Directions → Exactly the lines from the start of the data below through the line containing "per atom 18" must be returned, and no others.

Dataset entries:
First-principles data

Compound	Space group	Case	Method	Remark	Result	experiment
WMo2VS8	P3m1	+3% biaxial strain in the (0001) plane	PBE+D3(BJ)	-	average volume per atom 18 Å³/atom	-
wurtzite aluminum nitride	P63mc	-1.6% biaxial strain in the (10-10) plane	MEAM (force field)	-	average volume per atom 10 Å³/atom	unstrained AlN (P63mc): volume = 10.43 Å³/atom (diffraction)
Mg2CrWO8	Amm2	-	DFT (PBE)	doubtful	conduction-band effective mass 3.51 m0	-
rhombohedral Sb	R-3m	-1% biaxial strain in the (0001) plane	DFT (PBE)	-	E_strained − E_unstrained 1.842 meV atom⁻¹; average in-plane normal stress (+ tensile, − compressive) -0.865 GPa	-
Ta2MoVC4	C2/m	-1% biaxial strain in the (001) plane	r2SCAN meta-GGA	-	unit cell dimension a 10.07 Å; b lattice parameter 3.071 Å; c-axis length 5.420 Å; theoretical density 11.21 g/cm3; average nearest-neighbor distance 2.151 Å; minimum first-shell distance around C 2.126 Å	-
Hf4S5Se2Te	Cm	-	DFT (PBE)	-	calculated electronic band gap 0.0 eV	-
W2MoReS8	Imm2	-3.6% uniaxial strain along [100]	r2SCAN meta-GGA	-	density of states within about 0.4 eV of the Fermi energy 0.196 states/eV per atom	-
thorium titanate (ThTi2O6)	C2/c	-0.5% uniaxial strain along [010]	HSE06 hybrid DFT	-	calculated smallest valence-to-conduction band gap at the same k-point 5.056 eV	-
ReSSe	P63mc	on the lattice of WSSe	PBE+D3(BJ)	-	density of states within about 0.2 eV of the Fermi energy 0.897 states/eV per atom	-
B3P2Sb	Cmc21	-	HSE06 hybrid DFT	-	calculated smallest valence-to-conduction band gap at the same k-point 1.258 eV	-
Ga3Al3As5Sb	P3m1	+3% biaxial strain in the (10-10) plane	GFN1-xTB (tight binding)	-	E_strained − E_unstrained 13.33 meV atom⁻¹; average in-plane normal stress (+ tensile, − compressive) 2.965 GPa	-
MnCuCd2	P4/mmm	-2.4% biaxial strain in the (001) plane	DFT (PBEsol)	-	density of states within about 0.2 eV of the Fermi energy 0.655 states/eV per atom; spin polarization ratio near the Fermi energy -50.20 %; highest spin moment of any atom 3.773 μ_B	-
WMo2ReS8	P3m1	+2.4% biaxial strain in the (0001) plane	PBE+D3(BJ)	-	strain along the (0001) plane normal -0.989 %	-
In3GaP2As2	Cm	-	DFT (PBE)	-	average volume per atom 26 Å³/atom	-
tin(II) sulfide (SnS)	Pnma	-	DFT (PBEsol)	without LO-TO splitting	top zone-centre optical mode 275 cm⁻¹	-
Ge2CO2	-	sheet, -1.5% biaxial strain in its plane	PBE+D3(BJ)	-	conduction band minimum below the vacuum level 5.7 eV	-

Simulation summary

r²SCAN+rVV10 predicts that GePdS₂Se [C2/m] has a mean on site force constant (Pd) of 190 N/m, a mean on site force constant (Ge) of 241 N/m, a mean on site force constant (Se) of 161 N/m and a mean on site force constant (S) of 156 N/m.
r²SCAN+rVV10 gives RhBr3 [C2/m] a mean on site force constant (Rh) of 273 N/m and a mean on site force constant (Br) of 108 N/m.
r²SCAN+U gives CrCuO₂ [P6₃/mmc] a mean on site force constant (Cu) of 170 N/m, a mean on site force constant (Cr) of 367 N/m and a mean on site force constant (O) of 267 N/m.
r²SCAN+rVV10 predicts that SSb₂Se₂ [R-3m] has a mean on site force constant (Sb) of 80 N/m, a mean on site force constant (Se) of 75 N/m and a mean on site force constant (S) of 57 N/m.
r²SCAN+U predicts that O₆VY₃ [R-3] has a mean on site force constant (Y) of 255 N/m, a mean on site force constant (V) of 284 N/m and a mean on site force constant (O) of 168 N/m.
r²SCAN gives Ca₃NaO₆Ru [R-3c] a mean on site force constant (Na) of 98 N/m, a mean on site force constant (Ca) of 117 N/m, a mean on site force constant (Ru) of 591 N/m and a mean on site force constant (O) of 172 N/m.
r²SCAN predicts that Y2In [P63/mmc] has a mean on site force constant (Y) of 76 N/m and a mean on site force constant (In) of 72 N/m.
r²SCAN predicts that Cu₂SSe₃SnZn [Cm] has a mean on site force constant (Cu) of 63 N/m, a mean on site force constant (Zn) of 91 N/m, a mean on site force constant (Sn) of 177 N/m, a mean on site force constant (Se) of 131 N/m and a mean on site force constant (S) of 141 N/m.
Computed values

At the PBEsol level, Li2ZrGeN2O2 in Pmm2 (remark: doubtful) shows a reciprocal of the direction-averaged inverse hole effective mass of 0.758 m0. According to r²SCAN, hexagonal-diamond germanium (2H diamond input geometry) has an energy difference ΔE relative to the diamond-type (A4) structure of 19.15 meV/atom. According to HSE06, tetragonal BaSrCa2Sb2O in I4mm (-2.4% biaxial strain parallel to (001)) has a calculated E_gap of 1.1 eV. At the AM05+SOC level, cubic WMnMoAl in F-43m (in the unit cell of WMnFeAl) shows a density of states within about 0.2 eV of the Fermi energy of 0.979 states/eV per atom and a maximum local spin moment of 0.001 Bohr magnetons.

First-principles data

GGA-PBEsol predicts that Ba15MnHf16O48 [I4mm, no. 107] (remark: the magnetic order is undecided) has a max. atomic moment of 3.96 μB, a J_s of 0.05 T and a FM stabilisation energy against the most favourable competing order of 0.0 meV per magnetic atom.
r²SCAN gives SrP3 [C2/m] a formation enthalpy of -0.78 eV/atom.
RPBE predicts that RuTaO4(010) surface [Cmmm, no. 65] (slab: large) has an E_ads(H) from RPBE of -0.287 eV.
r²SCAN predicts that Ca2AgSn2(31-3) surface [C2/m, no. 12] has a surface energy per unit area of 0.76 J/m².
HSE predicts that HfGe2O6 [Pbcn, no. 60] has a net magnetic moment μ of 0.00 μB per atom.
HSE predicts that Sr6LaCr(BO3)6 [R-3, no. 148] has a V/N of 12.8 Å³/atom.
HSE predicts that CuZnGaS3 [I-42d, no. 122] has a formation enthalpy of -0.81 eV/atom.
r²SCAN gives BaMg6Si2(112) surface [P4/mmm, no. 123] a surface energy per unit area of 0.73 J/m².
r²SCAN predicts that the (10-10) surface of Nb7Ru6B8 [P6/m] has an adsorption energy of intact H2O (r²SCAN) of -1.02 eV.
r²SCAN gives TaMoTe4 [Pmn21, no. 31] a net magnetic moment μ of 0.00 μB per atom.
r²SCAN gives Fe2Co2Al [R-3m, no. 166] a V/N of 11.6 Å³/atom.
r²SCAN predicts that ZrRuSi [P-62m, no. 189] has a V/N of 15.9 Å³/atom. As measured, ZrRuSi (P-62m) has a volume of 15.78 Å³/atom (diffraction).
r²SCAN predicts that Ba2GaGeP [P21/m, no. 11] has a V/N of 32.4 Å³/atom.
NEVPT2 predicts that Cd2ZnTe2Se [Cmc21] has a ligand-field excitation energy to the ⁴T_1(F) state of cobalt(II) of 0.684 eV and a Co²⁺ ⁴A_2 → ⁴T_1(P) transition energy of 2.25 eV.
HSE gives Li2TeCl6 [P-31m, no. 162] a theoretical minimum direct band gap of 3.47 eV.
r2SCAN+U predicts that Gd3CuO6 [Cmc21, no. 36] has a theoretical electronic band gap of 0.63 eV.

Task answer →
First-principles data

Compound	Space group	Case	Method	Remark	Result	experiment
WMo2VS8	P3m1	+3% biaxial strain in the (0001) plane	PBE+D3(BJ)	-	average volume per atom 18 Å³/atom	-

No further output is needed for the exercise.